What strikes me about your story, “An 8mm Clip of Violence” is the voice. There is energy, immediacy, and edginess in that voice. Is voice something you work on consciously or does it “just happen.”
I’m all about voice. I love it. I can’t define it, but I guess it’s like obscenity: I know a strong voice when I see it. That’s pretty much how, up until very recently, I chose what to read. I’d walk through the store and first look at the covers, then the first sentence. If I liked the voice, if it was something other than “The wind blew through the last leaves of autumn” — something that wasn’t overly “literary” in a no-personality-kind-of-way — then I would read it. With that being said, my appreciation for differing, more subtle voices has grown over the last few years, but a forceful voice is still the first thing I react to.

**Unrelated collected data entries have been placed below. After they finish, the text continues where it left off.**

compound & symmetry & case & theory & E$_{form}$ [eV per atom] \\
\hline
Sb$_{7}$Te & P3m1 & - & r2SCAN+rVV10 & 0.09 \\
KVO$_{3}$·H$_{2}$O & Pna2$_{1}$ & - & DFT-r2SCAN & -1.97 \\
InSbSe3 & P21/m & - & r2SCAN+rVV10 & -0.48 \\
Al4GeO8 & P21/c & - & DFT-r2SCAN & -2.94 \\
Ag$_{5}$Au$_{2}$In$_{5}$(SO$_{4}$)$_{12}$ & P-1 & - & DFT-HSE06 & -1.25 \\
SrSnTe$_{2}$ & R-3m & - & r2SCAN+rVV10 & -1.10 \\
InVO4 & Cmcm & - & DFT-HSE06 & -2.13 \\
AgPb$_{2}$Nb$_{3}$O$_{10}$ & I4$_{1}$/amd & - & DFT-r2SCAN & -2.30 \\
ThCo$_{3}$ & Cmcm & NSP calculation & DFT-r2SCAN & 0.24 \\
Ta2Te2O11 & Pnma & - & DFT-r2SCAN & -1.93 \\
HfTi$_{2}$Ga & Cmcm & - & DFT-r2SCAN & -0.30 \\
MnSiTe$_{3}$ & C2/m & - & DFT-r2SCAN & -0.30 \\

Simulation summary

tetragonal Rh2VSn [I4/mmm], neutral Rh monovacancy, Rh-rich conditions / r2SCAN meta-GGA / formation energy: 1.80 eV
tetragonal Fe3Co4Al [P4/mmm], neutral Co monovacancy, Co-rich conditions / r2SCAN meta-GGA / formation energy: 1.99 eV
triclinic BiMnVO5 [P-1], neutral Bi monovacancy, Bi-rich conditions / r2SCAN+U / formation energy: 3.36 eV
10H-ZnS, neutral S monovacancy, 2b site (1/3, 2/3, 0.18), S-rich conditions / r2SCAN meta-GGA / formation energy: 4.01 eV
tetragonal KLiSe [P4/nmm], neutral Se monovacancy, Se-rich conditions / r2SCAN meta-GGA / formation energy: 5.07 eV
beta-SnS [Cmcm], neutral S vacancy, S-rich / r2SCAN+rVV10 (remark: Another defect let the crystal relax to a form that is 8 meV per atom lower, so the crystal is unstable at 0 K, and these numbers are for the undistorted form) / formation energy: 2.31 eV
monoclinic Zr5N6 [C2/m], neutral N monovacancy, 8j, frac. coords. 0.24 0.17 0.24, μ_N at the N-rich limit / r2SCAN meta-GGA / formation energy: 3.69 eV
trigonal BaZn3(BO3)2F2 [P-3], neutral F monovacancy, F-rich conditions / r2SCAN meta-GGA / formation energy: 5.80 eV
orthorhombic La4Ni3O10 [Cmce], neutral La monovacancy, 8f site at (0, 0.2, 0.49), La-rich conditions / r2SCAN+U / formation energy: 9.81 eV
monoclinic AgZnPO4 [P2_1/c], neutral O monovacancy, Wyckoff 4e, x = 0.48, y = 0.54, z = 0.72, oxygen-rich growth conditions / r2SCAN meta-GGA / formation energy: 3.85 eV
rock-salt ScSe [Fm-3m], neutral Sc vacancy, Sc-rich / r2SCAN meta-GGA / formation energy: 0.21 eV
1T-HfSe2 [P-3m1], neutral Se vacancy, Se-rich / r2SCAN+rVV10 / formation energy: 3.69 eV
monoclinic BaRh2Si2 [P2_1/c], neutral Si monovacancy, Wyckoff 4e, x = 0.44, y = 0.65, z = 0.68, silicon-rich growth conditions / r2SCAN meta-GGA / formation energy: 3.15 eV
orthorhombic V6Si5 [Ibam], neutral Si monovacancy, Wyckoff position 4a at (0, 0, 0.25), Si-rich limit / r2SCAN meta-GGA / formation energy: 2.66 eV
tetragonal CuHg2GaTe4 [I-42m], neutral Hg monovacancy, Hg-rich conditions / r2SCAN+rVV10 / formation energy: 0.51 eV
Co20Al3B6 [Fm-3m], neutral B vacancy, B-rich / r2SCAN meta-GGA / formation energy: 1.56 eV
tetragonal TaNb2O6 [P4_2/mnm], neutral Ta monovacancy, Ta-rich conditions / r2SCAN meta-GGA / formation energy: 3.17 eV
tetragonal ordered Hg0.5Cd0.5Te [P-4m2], neutral Hg monovacancy, Hg-rich conditions / r2SCAN+rVV10 / formation energy: 1.49 eV
orthorhombic Rh2Si [Pnma], neutral Si monovacancy, Si-rich conditions / r2SCAN meta-GGA / formation energy: 3.65 eV
cubic YbIn3 [Pm-3m], neutral In monovacancy, In-rich conditions / r2SCAN meta-GGA / formation energy: 1.15 eV
monoclinic Ag2Ti4O9 [C2/m], neutral Ag monovacancy, Ag-rich chemical potentials, position 4i, (x, y, z) = (0.02, 0, 0.38) / r2SCAN meta-GGA / formation energy: 0.76 eV
triclinic LiH2C5O4 [P-1], neutral C monovacancy, C-rich chemical potentials, position 2i, (x, y, z) = (0.25, 0.43, 0.88) / r2SCAN meta-GGA / formation energy: 1.51 eV
tetragonal Be2GeSiP4 [I-4], neutral P monovacancy, P-rich conditions / r2SCAN meta-GGA / formation energy: 3.18 eV
trigonal ZrNb3Ga2C2 [P3m1], neutral C monovacancy, 1c position, (x, y, z) = (2/3, 1/3, 0.41), carbon-rich regime / r2SCAN meta-GGA / formation energy: 2.60 eV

Calculated properties

1. a-Si₃N₄ slab terminated by NH₂ (4.3 nm⁻²) and NH (4.3 nm⁻²), reaction N-H* + SiH3Cl → N-SiH3* + HCl, A = 1.16 nm² per cell: rev-vdW-DF2//r2SCAN+rVV10 (remark: r2SCAN+rVV10 missed its lab check on barriers; its edge-sharing tetrahedra may be unusually reactive; one patch of a glass that a learned potential made; the slab has a lower form) transition-state energy relative to the adsorbed state 0.66 eV, ΔE_TS (vs. separated reactants) -0.15 eV
2. alpha-Al2O3 in R-3c, Si on Al's site, charge +1, no free-carrier scattering, 1e20 defects/cm³: HSE06 (partly with r2SCAN force constants) + T-matrix and Boltzmann transport (remark: the same calculation in r2SCAN missed its lab check on dopants that give free carriers) avg. phonon-defect scattering rate (ΔM only, f = 2 THz) 0.00012 ns⁻¹, avg. phonon-defect scattering rate (ΔM only, f = 3 THz) 0.00068 ns⁻¹, avg. phonon-defect scattering rate (ΔM only, f = 4 THz) 0.0024 ns⁻¹, avg. phonon-defect scattering rate (ΔM only, f = 6 THz) 0.020 ns⁻¹, avg. phonon-defect scattering rate (ΔM only, f = 8 THz) 0.13 ns⁻¹, avg. phonon-defect scattering rate (ΔM only, f = 12 THz) 0.19 ns⁻¹
3. α-cristobalite SiO₂(101) surface with 4.9 single silanols/nm², etch step (*O)2(*S)SiF + HF(g) + H2O(g) → (*O)2SiF2 + *SH + H2O(g) (HF breaking the Si-S back bond, with H2O as the proton's relay; S in place of one of the site's O neighbours), simulation cell of 1.63 nm²: r2SCAN+rVV10 Si-F distance at the transition state (a bond that the reaction forms) 1.66 Å, O-H distance at the transition state (a bond that the reaction forms) 0.97 Å, S-H distance at the transition state (a bond that the reaction forms) 1.57 Å, scissile F–H bond length in the transition structure 2.10 Å, scissile O–H bond length in the transition structure 1.31 Å, scissile Si–S bond length in the transition structure 2.37 Å
4. extra Pb atom in porous OSG (SiCOH) with CH3:Si = 2:3, E_F = E_CBM − E_g/2: DD-PBE0 on r2SCAN geometries (remark: not checked against measurements; the glass is a bond-switching model; a higher charge may be more stable) most stable charge state 1 e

As for myself, the voice for this story is more or less my natural way of writing sentences. Sure, it changes from story to story, my third person voice is a wee bit smarter and more sarcastic (which annoys the piss out of me), but in a prose suspect lineup, I’m pretty sure you’d be able to pick out my writing. That’s probably both good and bad. But whatever — this is my natural voice, and I’ve read worse, so I’ll go with that for the time being.
You mention “up until very recently” you’ve read what you wanted. What’s happening now that you are reading other things?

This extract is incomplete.